There is a historical precedent for this. The great oil embargo of 1973 produced a number of diesel-powered vehicles available for sale in the late 70's and early 80s. They produced better mileage, but had 50-60% the power of their gasoline-fired bretheren. Had the gas-powered version been engineered in a context where it needed only match the performance achieved by the diesel, the mileage would have essentially equalized.
The overall point here is that until this era of $4/gallon gas few of us were willing to settle for the diminished performance envelope produced by hybrids. That's why an R18 is what it its--we don't really want to settle for less than its 140hp output, even in a relatively small car like a civic. But design priorities are bound to change and mpg may finally hit the front burner priority-wise. We will see just how good today's gas-engine technology is in regard to efficiency, and perhaps that regenerative braking is a hybrid's only real advantage.
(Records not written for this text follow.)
Computed values

titanium tin selenide TiSn₃Se₈, free-standing 2D crystal, in-plane uniaxial ε = +0.75%, ⊥ shortest lattice translation by hybrid DFT (HSE06) → electron affinity 5.71 eV
Ni7Si (space group P-6m2) by DFT (r2SCAN) (remark: doubtful) → mean atomic volume 10.5 Å3/atom
half-Heusler ScAuSn (space group F-43m) by HSEsol → calculated minimum direct band gap 1.720 eV
orthorhombic cadmium mercury telluride Cd₃HgTe₄ (space group Amm2) by Stillinger-Weber (force field) → mean atomic volume 33.9 Å3/atom
monoclinic C₁₀H₁₈ (space group P2₁/c), at 1.5 gigapascals by rVV10 → hole effective mass (harmonic mean over directions) 1.913 m₀
orthorhombic Ag₂SbGaSe₄ (space group Fmm2) by hybrid DFT (HSE06) → calculated band gap 0.78 eV
trigonal chromium palladium telluride Cr₂PdTe₆ (space group P3̄1m) by PBEsol+SOC → DOS within ~0.2 eV of E_F 0.459 states/eV per atom, maximum atom-resolved spin moment 2.784 μB, largest absolute orbital contribution to an atom's magnetic moment 0.012 μB
tetragonal gadolinium silver sulfide GdAgS₂ (space group I4₁md) by hybrid DFT (HSE06) → average electron effective mass 0.31 m₀
hexagonal zirconium iron arsenide Zr₂FeAs₂ (space group P6₃/mmc) by optB88-vdW → calculated band gap 0.00 eV
orthorhombic Zr₃Pd₂Cu intermetallic (space group Cmmm) by EAM (force field) (remark: doubtful: it relaxed to a cell whose proportions differ from the given one's by over 8%) → mean atomic volume 18.6 Å3/atom
monoclinic Ba₂SOCl₂ (space group C2) by r2SCAN+D3(BJ) → mean atomic volume 28.2 Å3/atom
tetragonal Ti₄VIn₃ intermetallic (space group I4/mmm), uniaxially strained by +2% along [100] by r2SCAN+SOC → DOS within ~0.2 eV of E_F 0.566 states/eV per atom, energy difference ΔE with respect to the unstrained lattice 2.505 meV/atom, tension-positive uniaxial stress 2.007 GPa
hexagonal LuScH₂Br₄ (space group P6̄2m) by rev-vdW-DF2 → formation energy from the elements -1.61 eV/atom
orthorhombic lead mercury telluride PbHg₃Te₄ (space group Amm2) by MS1 → calculated band gap 0.00 eV
tetragonal strontium yttrium fluoride SrY₂F₈ (space group P4/mmm) by vdW-DF-C09 → bulk elastic modulus 71 GPa
trigonal lanthanum silver antimonide LaAg₃Sb₂ (space group P3̄m1) by SCAN0 → calculated band gap 0.97 eV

Another point to be noted here--a 'relatively small' car like a LX is pushing 3000lbs. these days. Weight savings technolgies are a big part of the current hybrid compact-car approach. This adds cost to a vehicle, cost that would be directly borne by the consumer in a car lacking any government production subsidy. Design a gas civic to the same performance level as the hybrid and apply the same sort of weight-reduction techniques, and hybrids start looking like a gimick, in my estimation.